Francisco Fuster and colleagues have a paper published in the American Journal of Botany, looking at the effect of invasive alien ants in the Seychelles. They examined pollination of three plants, Thespesia populnea, Polyscias crassa, and Syzygium wrightii.
T. populnea and S. wrightii, can both be pollinated by sunbirds, but when the ant Anoplolepis gracilipes is present in the plants, things change. A. gracilipes, the yellow crazy ant, is an aggressive ant that protects scale insects that feed on the host plant, and excrete honeydew. When they’re not eating honeydew, the ants eat pretty much anything they can get away with, including vertebrate corpses. For visitors to the plants, the ants’ aggression means they don’t wait for vertebrates to be dead before taking a bite. This discourages the sunbirds from visiting the flowers.

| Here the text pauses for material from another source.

DFT results

Task: estimate the HSE06 on r²SCAN geometries result for an In atom (bonded to 5 O; 3.70 Å from the defect) at an O vacancy holding two H (charge 0; as two H on metals; the missing O was bonded to 3 Zn; nearest metals Zn at 1.6 Å, Zn at 2.1 Å, Zn at 2.3 Å, Zn at 3.1 Å and In at 3.7 Å) in a-InGaZnO4 (cooling rate 270 K/ps) (remark: such values missed their lab check, which had only other elements; a learned potential made the glass).
Answer: QCC C_Q for In-115 -162 MHz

Fuster and colleagues found that, for T. populnea this is not an insurmountable problem. Flying insects take on the role of pollinator. However, for S. wrightii, the situation is worse. Specialist pollinators do a much better job of pollinating the plant than generalist pollinators, and if the sunbirds aren’t visiting then reduced pollination means there’s likely to be a reduction in seeds. P. crassa has a slightly different problem, the authors found. The most effective pollinators were Phelsuma geckos, but these are nectar opportunists rather than specialists.
The team say that because each plant has one highly effective taxon pollinating it, ants disrupting visits by pollinators could have significant effects on population survival. However, it’s not as simple as saying a specific species of ant is a problem. They also note that an invasive ant causing disruption in one place can be an effective pollinator in another.
This would be consistent with Villamil and colleagues work in Mexico, which shows that ants can even have multiple effects on fitness, within the same plant. It appears that often ants may be more difficult to categorise than simply as antagonists or mutualists.